_TASK ITEM_:
Some of the lines below need repeating. Reproduce exactly those between the lines holding "Mo 10.34 0.795 -10.193" and "Si 3.951 0.795 -7.546", inclusive.

_THE INPUT_:

Relaxed point defects in MoSi (P4/nmm)

Each is one defect in a periodic cell, named by the atoms that it adds and removes. Nearby atoms may have rearranged, and its site needn't be the most stable one. Unless it was free, the lattice is the bulk crystal's, which may come from another functional.

Cd in place of one Si atom (CdMo32Si31), relaxed in r2SCAN:
64
Lattice="6.3619 6.3619 -5.5029 6.3619 -6.3619 -5.5029 -6.3619 -6.3619 -5.5029" pbc="T T T"
Si 4.001 -5.567 -13.049
Si 7.157 -2.411 -13.049
Mo 2.375 -7.158 -11.821
Mo 2.375 -3.976 -11.821
Mo 5.495 -3.905 -11.761
Mo 0.795 0.795 -10.305
Mo 0.795 -8.75 -10.193
Mo 0.795 -5.567 -10.192
Mo 3.956 -5.567 -10.187
Mo 0.795 -2.384 -10.193
Mo 3.971 -2.381 -10.196
Mo 7.157 -2.365 -10.187
Mo 3.974 0.795 -10.193
Mo 7.157 0.795 -10.192
Mo 10.34 0.795 -10.193
Si -0.814 -10.319 -8.955
Si -0.814 -0.814 -8.955
Si 2.405 -0.814 -8.955
Si -0.786 -7.161 -8.938
Si 2.376 -7.161 -8.938
Si -0.786 -3.973 -8.938
Si 2.376 -3.973 -8.938
Si 5.571 -3.98 -8.949
Si 5.563 -0.786 -8.938
Si 8.751 -0.786 -8.938
Si 5.563 2.376 -8.938
Si 8.751 2.376 -8.938
Si -2.398 -8.735 -7.574
Si -2.381 -5.567 -7.576
Si 0.795 -5.567 -7.568
Si 3.971 -5.567 -7.576
Si -2.398 -2.398 -7.574
Si 3.989 -2.398 -7.574
Si 7.157 -2.381 -7.576
Cd 0.795 0.795 -7.572
Si 7.157 0.795 -7.568
Si 0.795 -2.361 -7.546
Si 3.951 0.795 -7.546
Mo -3.976 -7.158 -6.326
Mo -0.796 -7.147 -6.318
Mo 2.386 -7.147 -6.318
Mo -3.976 -3.976 -6.326
Mo -0.796 -3.987 -6.318
Mo 2.386 -3.987 -6.318
Mo 5.566 -3.976 -6.326
Mo -0.867 -0.867 -6.258
Mo 2.457 -0.867 -6.258
Mo 5.577 -0.796 -6.318
Mo 5.577 2.386 -6.318
Mo 2.457 2.457 -6.258
Mo -2.391 -2.391 -4.693
Mo 0.795 -2.406 -4.684
Mo 3.981 -2.391 -4.693
Mo 0.795 0.795 -4.703
Mo 3.997 0.795 -4.684
Mo 3.981 3.981 -4.693
Si -3.957 -3.957 -3.452
Si -0.791 -0.791 -3.446
Si 2.381 -0.791 -3.446
Si 2.381 2.381 -3.446
Si -2.373 -2.373 -2.072
Si 0.795 -2.391 -2.073
Si 0.795 0.795 -2.083
Mo -0.796 -0.796 -0.823

Relaxed structures: LaY2

The amount of Ca in LaY2 was varied, by putting it in place of one Y atom (next to 12 Y) in cells of 24 and 6 atoms. In each cell the atoms and the lattice relaxed.

Ca substituting for Y (next to 12 Y) in LaY2 (P-6m2), 6.25% Ca, relaxed in PBEsol (Quantum ESPRESSO):
{"group": "P-6m2", "cell": {"a": 7.239, "c": 17.265}, "sites": [["Ca", "1a", 0, 0, 0], ["La", "2g", 0, 0, 0.33], ["La", "6n", 0.5011, 0.0022, 0.3319], ["Y", "1f", "2/3", "1/3", 0.5], ["Y", "2i", "2/3", "1/3", 0.1602], ["Y", "3j", 0.5003, 0.0007, 0], ["Y", "3k", 0.1671, 0.3342, 0.5], ["Y", "6n", 0.1691, 0.3383, 0.164]]}

Ca substituting for Y (next to 12 Y) in LaY2 (P-6m2), 25% Ca, relaxed in PBEsol (Quantum ESPRESSO):
6
Lattice="1.8118 3.1382 0 1.8118 -3.1382 0 0 0 -17.6735" pbc="T T T"
Y 1.812 -1.046 -14.634
La 0 0 -11.763
Y 1.812 -1.046 -8.837
La 0 0 -5.911
Y 1.812 -1.046 -3.04
Ca 0 0 0

Relaxed structures: Hf2Sn2SeS7

Biaxial strain was applied to Hf2Sn2SeS7 in the (001) plane. Positive strain is tensile. Indices refer to the conventional cell of the ordered crystal (P1). The atoms and the rest of the lattice relaxed, so that the only stress is the imposed one.

Hf2Sn2SeS7 (P1), +0.5% biaxial strain in the (001) plane, relaxed in PBEsol (VASP):
12
Lattice="0.0728 -5.9613 -0.0012 6.3992 0.0001 -0.0005 -0.069 0.2454 6.3958" pbc="T T T"
S 0.395 -2.298 0.456
Sn 1.42 -4.449 1.23
Hf 4.616 -1.715 1.635
S 5.475 -5.226 2.043
Se 2.405 -0.552 2.44
S 3.01 -3.152 3.181
S 6.031 -2.216 3.668
Sn 4.979 -4.399 4.44
Hf 1.821 -1.575 4.881
S 0.942 -5.112 5.248
S 3.924 -0.428 5.654
S 3.369 -3.064 6.379

Hf2Sn2SeS7 (P1), +1% biaxial strain in the (001) plane, relaxed in PBEsol (VASP):
12
Lattice="0.0732 -5.991 -0.0031 6.431 0.0001 -0.0011 -0.0699 0.2487 6.3694" pbc="T T T"
S 0.39 -2.321 0.453
Sn 1.429 -4.467 1.226
Hf 4.637 -1.717 1.627
S 5.508 -5.261 2.033
Se 2.417 -0.552 2.425
S 3.028 -3.158 3.168
S 6.066 -2.237 3.65
Sn 5.004 -4.418 4.419
Hf 1.831 -1.574 4.863
S 0.941 -5.145 5.228
S 3.942 -0.424 5.626
S 3.381 -3.069 6.351

Hf2Sn2SeS7 (P1), +1.5% biaxial strain in the (001) plane, relaxed in PBEsol (VASP):
12
Lattice="0.0736 -6.0206 -0.0052 6.4628 0.0001 -0.0011 -0.0702 0.2521 6.3437" pbc="T T T"
S 0.385 -2.345 0.447
Sn 1.436 -4.485 1.222
Hf 4.658 -1.718 1.621
S 5.54 -5.296 2.026
Se 2.426 -0.553 2.408
S 3.047 -3.162 3.155
S 6.103 -2.258 3.632
Sn 5.03 -4.435 4.401
Hf 1.843 -1.572 4.846
S 0.941 -5.178 5.209
S 3.964 -0.422 5.598
S 3.394 -3.074 6.326

Hf2Sn2SeS7 (P1), +1.5% biaxial strain in the (001) plane, other dimensions held, relaxed in PBEsol (VASP):
12
Lattice="0.0736 -6.0206 0.0006 6.4628 0.0001 0 -0.0692 0.246 6.4227" pbc="T T T"
S 0.386 -2.345 0.451
Sn 1.44 -4.494 1.227
Hf 4.665 -1.722 1.647
S 5.542 -5.299 2.06
Se 2.435 -0.554 2.453
S 3.05 -3.157 3.2
S 6.105 -2.261 3.675
Sn 5.027 -4.445 4.448
Hf 1.838 -1.578 4.91
S 0.939 -5.185 5.281
S 3.956 -0.428 5.679
S 3.39 -3.069 6.412

Relaxed crystal structures

K2P4O11 (C2), relaxed in r2SCAN:
{"group": "C2", "cell": {"a": 13.755, "b": 4.357, "c": 11.425, "beta": 127.41}, "sites": [["K", "4c", 0.949, 0.701, 0.644], ["P", "4c", 0.8733, 0.7981, 0.9414], ["P", "4c", 0.7633, 0.2897, 0.7228], ["O", "2a", 0, -0.0409, 0], ["O", "4c", 0.8703, 0.6802, 0.0581], ["O", "4c", 0.8623, 0.5541, 0.8322], ["O", "4c", 0.7783, 0.0551, 0.8446], ["O", "4c", 0.6373, 0.4099, 0.6377], ["O", "4c", 0.814, 0.1529, 0.6518]]}

K2P4O11 (C2), relaxed in r2SCAN:
{"group": "C2", "cell": {"a": 15.911, "b": 4.328, "c": 7.545, "beta": 94.01}, "sites": [["K", "4c", 0.818, 0.161, 0.2486], ["P", "4c", 0.983, 0.7355, 0.8108], ["P", "4c", 0.86, 0.2268, 0.7478], ["O", "2a", 0, -0.0983, 0], ["O", "4c", 0.0599, 0.6315, 0.7344], ["O", "4c", 0.9189, 0.4812, 0.8604], ["O", "4c", 0.9352, -0.0109, 0.6958], ["O", "4c", 0.8243, 0.3712, 0.5832], ["O", "4c", 0.8082, 0.0789, 0.8787]]}

K2P4O11 (P1), relaxed in r2SCAN:
{"group": "P1", "cell": {"a": 4.565, "b": 7.767, "c": 7.813, "alpha": 97.2, "beta": 93.16, "gamma": 105.03}, "sites": [["K", "1a", 0, 0, 0], ["K", "1a", 0.6198, 0.2573, 0.4501], ["P", "1a", 0.2875, 0.6377, 0.4089], ["P", "1a", 0.9161, 0.8818, 0.4845], ["P", "1a", 0.675, 0.3517, 0.9454], ["P", "1a", 0.2855, 0.5915, 1.0312], ["O", "1a", 0.9908, 0.7006, 0.3779], ["O", "1a", 0.5455, 0.8185, 0.4344], ["O", "1a", 0.3868, 0.4381, 0.9218], ["O", "1a", 0.937, 0.5474, 0.9776], ["O", "1a", 0.314, 0.5382, 0.2212], ["O", "1a", 0.2853, 0.5126, 0.5334], ["O", "1a", 0.9896, 0.8853, 0.6698], ["O", "1a", 0.0277, 0.0339, 0.3873], ["O", "1a", 0.7014, 0.2484, 0.7795], ["O", "1a", 0.6613, 0.27, 0.1072], ["O", "1a", 0.4417, 0.779, 1.0219]]}

K2P4O11 (P1), relaxed in r2SCAN:
{"group": "P1", "cell": {"a": 4.874, "b": 9.033, "c": 6.681, "alpha": 94.83, "beta": 73.79, "gamma": 103.95}, "sites": [["K", "1a", 0, 0, 0], ["K", "1a", 0.3497, 0.6117, 0.0709], ["P", "1a", 0.3641, 0.9343, 0.4335], ["P", "1a", 0.6905, 0.1796, 0.6145], ["P", "1a", 0.2408, 0.3545, 0.6788], ["P", "1a", 0.1294, 0.65, 0.6208], ["O", "1a", 0.6796, 0.0582, 0.434], ["O", "1a", 0.5257, 0.298, 0.5586], ["O", "1a", 1.0166, 0.2791, 0.5445], ["O", "1a", 0.3338, 0.5249, 0.6181], ["O", "1a", 0.3861, 0.9008, 1.2096], ["O", "1a", 0.4083, 0.7915, 0.5423], ["O", "1a", 0.1279, 0.997, 0.5784], ["O", "1a", 0.5882, 0.1274, 0.8283], ["O", "1a", 0.1379, 0.3243, -0.0982], ["O", "1a", 0.9756, 0.6733, 0.8429], ["O", "1a", -0.0211, 0.6023, 0.4553]]}

K2P4O11 (P1), relaxed in r2SCAN:
{"group": "P1", "cell": {"a": 4.697, "b": 10.038, "c": 5.903, "alpha": 84.52, "beta": 90.58, "gamma": 104.07}, "sites": [["K", "1a", 0, 0, 0], ["K", "1a", 0.8226, 0.4998, 0.0886], ["P", "1a", 0.4506, 0.9196, 0.479], ["P", "1a", 0.6074, 0.2103, 0.5302], ["P", "1a", 0.1987, 0.3695, 0.6491], ["P", "1a", -0.1364, 0.7439, 0.5081], ["O", "1a", 0.5976, 0.0498, 0.6148], ["O", "1a", 0.3113, 0.221, 0.6372], ["O", "1a", 0.8472, 0.2862, 0.6894], ["O", "1a", 0.595, 0.8069, 0.5966], ["O", "1a", 0.13, 0.8812, 0.5782], ["O", "1a", -0.1329, 0.7505, 0.2579], ["O", "1a", 0.2888, 0.4192, 0.8704], ["O", "1a", 0.6512, 0.2403, 1.2852], ["O", "1a", 0.2496, 0.4458, 0.423], ["O", "1a", 0.8787, 0.6252, 0.6663], ["O", "1a", 0.4806, 0.9483, 1.2316]]}

KP2O5F (P1), relaxed in r2SCAN:
{"group": "P1", "cell": {"a": 6.799, "b": 6.535, "c": 4.255, "alpha": 60.47, "beta": 74.78, "gamma": 88.37}, "sites": [["K", "1a", 0.658, 0.1248, 0.501], ["P", "1a", 0.158, 0.5439, 1.2639], ["P", "1a", 0.4632, 0.5987, 0.6044], ["O", "1a", 0.5666, 0.4108, 0.8506], ["O", "1a", 0.3018, 0.6962, 0.85], ["O", "1a", 0.0168, 0.3538, 0.3331], ["O", "1a", 0.2981, 0.458, 0.5333], ["O", "1a", 0.5697, 0.8139, 0.2503], ["F", "1a", 0.054, 0.7418, 0.316]]}
Relaxed crystal structures

CsPd3PbSe2 (R-3m), relaxed in r2SCAN:
{"group": "R-3m", "cell": {"a": 5.688, "c": 22.022}, "sites": [["Pd", "9d", 0.5, 0, 0.5], ["Cs", "3a", 0, 0, 0], ["Pb", "3b", 0, 0, 0.5], ["Se", "6c", 0, 0, 0.2511]]}

CsPt3Pb3 (R-3m), relaxed in r2SCAN:
{"group": "R-3m", "cell": {"a": 5.68, "c": 21.822}, "sites": [["Pt", "9d", 0.5, 0, 0.5], ["Cs", "3a", 0, 0, 0], ["Pb", "3b", 0, 0, 0.5], ["Pb", "6c", 0, 0, 0.2699]]}

CsPt3PbBi2 (R-3m), relaxed in r2SCAN:
{"group": "R-3m", "cell": {"a": 5.652, "c": 24.713}, "sites": [["Pt", "9d", 0.5, 0, 0.5], ["Cs", "3a", 0, 0, 0], ["Pb", "3b", 0, 0, 0.5], ["Bi", "6c", 0, 0, 0.2561]]}

Pd3TlPbS2 (R-3m), relaxed in r2SCAN:
{"group": "R-3m", "cell": {"a": 5.865, "c": 14.512}, "sites": [["Pd", "9d", 0.5, 0, 0.5], ["Pb", "3a", 0, 0, 0], ["Tl", "3b", 0, 0, 0.5], ["S", "6c", 0, 0, 0.2794]]}

Cs2Pt3Pb2 (R-3m), relaxed in r2SCAN:
{"group": "R-3m", "cell": {"a": 6.309, "c": 19.079}, "sites": [["Pt", "9d", 0.5, 0, 0.5], ["Cs", "3a", 0, 0, 0], ["Cs", "3b", 0, 0, 0.5], ["Pb", "6c", 0, 0, 0.2736]]}

Rh3PbBiS2 (R-3m), relaxed in PBEsol:
{"group": "R-3m", "cell": {"a": 5.768, "c": 13.509}, "sites": [["Rh", "9d", 0.5, 0, 0.5], ["Pb", "3a", 0, 0, 0], ["Bi", "3b", 0, 0, 0.5], ["S", "6c", 0, 0, 0.2848]]}

CsPd3PbTe2 (R-3m), relaxed in r2SCAN:
{"group": "R-3m", "cell": {"a": 5.705, "c": 24.448}, "sites": [["Pd", "9d", 0.5, 0, 0.5], ["Cs", "3a", 0, 0, 0], ["Pb", "3b", 0, 0, 0.5], ["Te", "6c", 0, 0, 0.2512]]}

CsRh3PbS2 (R-3m), relaxed in PBEsol:
{"group": "R-3m", "cell": {"a": 5.524, "c": 20.528}, "sites": [["Rh", "9d", 0.5, 0, 0.5], ["Cs", "3a", 0, 0, 0], ["Pb", "3b", 0, 0, 0.5], ["S", "6c", 0, 0, 0.2469]]}

Relaxed surfaces of ScZr2N2 (Immm)

Miller indices refer to the conventional cell with roughly a = 3.3 Å, b = 4.6 Å, c = 9.8 Å. A slab's termination, or an adsorbate's site, needn't be the most stable one. Unless it was free, the lattice is the bulk crystal's, which may come from another functional.

A (011) slab (4 N, 2 Sc and 4 Zr atoms), relaxed in RPBE:
10
Lattice="3.3026 0 0 1.6513 5.4368 0 0 0 21.7823" pbc="T T F"
Zr 3.303 4.763 7.613
N 1.651 3.427 8.114
Sc 3.303 1.927 8.75
N 1.651 0.432 9.443
Zr 1.651 4.481 10.202
Zr 1.651 1.267 11.58
N 1.651 5.315 12.34
Sc 3.303 3.82 13.032
N 1.651 2.32 13.669
Zr 3.303 0.985 14.169

A (011) slab with CO added as an adsorbate (1 C, 8 N, 1 O, 4 Sc and 8 Zr atoms), relaxed in RPBE with the first 10 atoms held:
22
Lattice="1.6513 5.4368 0 -6.6052 0 0 0 0 21.7823" pbc="T T F"
Zr -3.303 4.763 6.363
Zr 0 4.763 6.363
N -4.954 3.427 6.864
N -1.651 3.427 6.864
Sc -3.303 1.927 7.5
Sc 0 1.927 7.5
N -4.954 0.432 8.193
N -1.651 0.432 8.193
Zr -4.954 4.481 8.952
Zr -1.651 4.481 8.952
Zr -1.642 1.296 10.281
Zr -4.956 1.273 10.352
N -4.951 5.354 11.07
N -1.624 5.372 11.107
Sc -3.32 3.835 11.773
Sc 0.076 3.934 11.92
N -1.693 2.356 12.259
N -4.882 2.384 12.398
Zr -3.224 0.997 12.955
Zr -0.102 1.06 12.971
C 0.17 5.23 13.875
O -0.911 4.512 14.082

_REPLY TO THE TASK_:
Mo 10.34 0.795 -10.193
Si -0.814 -10.319 -8.955
Si -0.814 -0.814 -8.955
Si 2.405 -0.814 -8.955
Si -0.786 -7.161 -8.938
Si 2.376 -7.161 -8.938
Si -0.786 -3.973 -8.938
Si 2.376 -3.973 -8.938
Si 5.571 -3.98 -8.949
Si 5.563 -0.786 -8.938
Si 8.751 -0.786 -8.938
Si 5.563 2.376 -8.938
Si 8.751 2.376 -8.938
Si -2.398 -8.735 -7.574
Si -2.381 -5.567 -7.576
Si 0.795 -5.567 -7.568
Si 3.971 -5.567 -7.576
Si -2.398 -2.398 -7.574
Si 3.989 -2.398 -7.574
Si 7.157 -2.381 -7.576
Cd 0.795 0.795 -7.572
Si 7.157 0.795 -7.568
Si 0.795 -2.361 -7.546
Si 3.951 0.795 -7.546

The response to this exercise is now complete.